▶ [What to work on]
Beginning with the line below that contains "Within DFT-PBE, tetragonal Sr2ZrIrO6" and ending with the line that contains "Within DFT-PBE, HfVN2", copy every line exactly. Copy nothing else.

### The input

Computed values

orthorhombic Fe3O5 [Amm2, No. 38] (applied [010]–[100] shear of +3%) was studied in DFT-PBE, where its spin polarization P close to the Fermi level equals -37.20 %, its max. atomic spin moment m_s equals 3.461 Bohr magnetons, its E_strained − E_unstrained equals 1.955 meV atom⁻¹ and its shear stress equals 1.917 GPa.
tetragonal CePd2Ga2 [P4/nmm, No. 129] was studied in DFT (r2SCAN), where its spin polarization P close to the Fermi level equals 54.49 % and its max. atomic spin moment m_s equals 0.696 Bohr magnetons.
tetragonal Fe5Co3Ni2 [P4/mmm, No. 123] was studied in DFT (LDA), where its spin polarization P close to the Fermi level equals -64.59 % and its max. atomic spin moment m_s equals 2.563 Bohr magnetons.
tetragonal NbVN2 [P4/mmm, No. 123] was studied in DFT (r2SCAN) (remark: doubtful), where its spin polarization P close to the Fermi level equals 25.74 % and its max. atomic spin moment m_s equals 1.649 Bohr magnetons.
Within PBE+D3(BJ), trigonal VSnSe4 [P-3m1, No. 164] (under biaxial strain of -3.6% in the (0001) plane, other dimensions fixed) is found to have a spin polarization P close to the Fermi level of 46.27 %, a max. atomic spin moment m_s of 1.135 Bohr magnetons, an E_strained − E_unstrained of 27.58 meV atom⁻¹ and a half-trace of the in-plane stress tensor (compression negative) of -5.817 GPa.
tetragonal CaBeTiPb2 [P4/nmm, No. 129] was studied in DFT-PBE, where its spin polarization P close to the Fermi level equals -15.32 % and its max. atomic spin moment m_s equals 1.001 Bohr magnetons.
tetragonal SrBeTiPb2 [P4/nmm, No. 129] (under biaxial strain of -0.75% in the (001) plane) was studied in DFT-PBE, where its spin polarization P close to the Fermi level equals -10.86 % and its E_strained − E_unstrained equals -0.058 meV atom⁻¹.
Within DFT (LDA), orthorhombic MnFePtNi [Cmmm, No. 65] (under 1.5 GPa) is found to have a spin polarization P close to the Fermi level of -3.52 % and a max. atomic spin moment m_s of 2.360 Bohr magnetons.
Within DFT-PBEsol, trigonal Co3V4Sn4 [P3m1, No. 156] (at the lattice parameters of Co3Ni4Sn4) (remark: doubtful: the run may have ended in a false, metastable or unconverged electronic or spin state) is found to have a spin polarization P close to the Fermi level of -6.90 % and a max. atomic spin moment m_s of 0.614 Bohr magnetons.
tetragonal SrVO2Se [P4/mmm, No. 123] (at the lattice parameters of SrNbO2Se) was studied in revPBE (remark: doubtful), where its spin polarization P close to the Fermi level equals 99.96 % and its max. atomic spin moment m_s equals 1.332 Bohr magnetons.
Within DFT-PBE, tetragonal Sr2ZrIrO6 [P4/mmm, No. 123] is found to have a spin polarization P close to the Fermi level of -9.94 %.
Within DFT-PBE, HfVN2 [P4/mmm] (remark: doubtful) is found to have a spin polarization P close to the Fermi level of 43.80 % and a max. atomic spin moment m_s of 1.105 Bohr magnetons.
rhombohedral BiFeO3 [R3m, No. 160] (under 2.5 GPa) was studied in DFT-PBEsol, where its spin polarization P close to the Fermi level equals -64.55 %.
Within DFT-PBEsol, Co2Pd2Mn [R3m] (+2.4% biaxial strain in the (0001) plane) is found to have a spin polarization P close to the Fermi level of -39.63 % and a half-trace of the in-plane stress tensor (compression negative) of 7.181 GPa.
Within DFT-PBE, cubic Mn6AlGaC2 [Fm-3m, No. 225] (uniaxially strained by +1.6% along [111]) is found to have a spin polarization P close to the Fermi level of -38.92 %, a max. atomic spin moment m_s of 1.361 Bohr magnetons, an E_strained − E_unstrained of 2.224 meV atom⁻¹ and a stress along the uniaxial loading direction (positive for tension) of 4.048 GPa.
tetragonal SrCaCr2Bi4 [P4mm, No. 99] was studied in DFT (LDA) (remark: not the ground state), where its spin polarization P close to the Fermi level equals -21.08 % and its max. atomic spin moment m_s equals 2.527 Bohr magnetons.
Within vdW-DF, CaCu5-type LaNi5 (remark: doubtful: the smearing may have much effect on the result) is found to have a spin polarization P close to the Fermi level of -23.06 % and a max. atomic spin moment m_s of 0.247 Bohr magnetons.
Within DFT-PBEsol, hexagonal La2MoN2O2 [P-6m2, No. 187] (remark: doubtful) is found to have a spin polarization P close to the Fermi level of -18.90 % and a max. atomic spin moment m_s of 0.803 Bohr magnetons.
Within DFT-PBE, Sr2HfRuO6 [P4/mmm] (-2.4% biaxial strain in the (100) plane) is found to have a spin polarization P close to the Fermi level of -8.25 % and a half-trace of the in-plane stress tensor (compression negative) of -6.599 GPa.
Within DFT-PBE, ferrite (Fe) (under biaxial strain of +3% in the (001) plane) (remark: doubtful) is found to have a spin polarization P close to the Fermi level of 24.51 % and a half-trace of the in-plane stress tensor (compression negative) of 6.182 GPa.
Within DFT (r2SCAN), an isolated sheet of VPBr (biaxial in-plane strain ε = -1%) (remark: doubtful) is found to have a spin polarization P close to the Fermi level of -42.33 %.
CeAlSn [I41md] (-2.4% biaxial strain in the (001) plane) was studied in DFT-PBEsol, where its spin polarization P close to the Fermi level equals 79.51 %, its max. atomic spin moment m_s equals 0.729 Bohr magnetons, its E_strained − E_unstrained equals 9.839 meV atom⁻¹ and its half-trace of the in-plane stress tensor (compression negative) equals -2.774 GPa.
Within DFT-PBEsol, tetragonal MnNi2Si [P4/mmm, No. 123] is found to have a spin polarization P close to the Fermi level of -31.05 %, a max. atomic spin moment m_s of 3.439 Bohr magnetons and a total energy with respect to the Fm-3m-ordered phase of 108.8 meV atom⁻¹.
Within DFT (LDA), monoclinic Cr3SnO8 [C2/m, No. 12] (under biaxial strain of +0.75% in the (001) plane) (remark: doubtful: the average over energy may be far from the value at the Fermi level itself, and can even change the other way) is found to have a spin polarization P close to the Fermi level of 87.22 %.
orthorhombic Ba2TiRuO6 [Amm2, No. 38] (under biaxial strain of +1.5% in the (001) plane) was studied in DFT-PBE, where its spin polarization P close to the Fermi level equals 19.35 %, its E_strained − E_unstrained equals 5.403 meV atom⁻¹ and its half-trace of the in-plane stress tensor (compression negative) equals 4.429 GPa.
Within DFT-PBE, L12 MnPt3 [Pm-3m, No. 221] is found to have a spin polarization P close to the Fermi level of 23.30 % and a max. atomic spin moment m_s of 3.712 Bohr magnetons. In the lab, MnPt3 (Pm-3m) shows an ordered moment of 3.6 μB (for Mn, 77 K, neutron diffraction with magnetization).
IrRh2Co9 [P-62m] was studied in DFT (r2SCAN), where its spin polarization P close to the Fermi level equals -57.62 % and its max. atomic spin moment m_s equals 1.973 Bohr magnetons.
cubic Nd2V2O7 [Fd-3m, No. 227] (under biaxial strain of -3% in the (001) plane) was studied in DFT-PBEsol, where its spin polarization P close to the Fermi level equals 98.67 %, its max. atomic spin moment m_s equals 2.850 Bohr magnetons and its half-trace of the in-plane stress tensor (compression negative) equals -10.38 GPa.
rhombohedral LaFeO3 was studied in RPBE (remark: doubtful), where its spin polarization P close to the Fermi level equals -56.37 %.
Within DFT-PBE, cubic LiPbTiH6 [F-43m, No. 216] (under biaxial strain of +1% in the (001) plane) (remark: doubtful) is found to have a spin polarization P close to the Fermi level of 58.50 %.
tetragonal Sr2TiRuO6 [I4/m, No. 87] (under biaxial strain of -0.8% in the (001) plane) was studied in DFT-PBEsol (remark: doubtful), where its spin polarization P close to the Fermi level equals -51.26 %.
Within DFT-PBE, tetragonal MnGaGe [P4/nmm, No. 129] (under biaxial strain of +1% in the (100) plane) (remark: doubtful) is found to have a spin polarization P close to the Fermi level of -3.31 %.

######

▶ [Result for this task]
Within DFT-PBE, tetragonal Sr2ZrIrO6 [P4/mmm, No. 123] is found to have a spin polarization P close to the Fermi level of -9.94 %.
Within DFT-PBE, HfVN2 [P4/mmm] (remark: doubtful) is found to have a spin polarization P close to the Fermi level of 43.80 % and a max. atomic spin moment m_s of 1.105 Bohr magnetons.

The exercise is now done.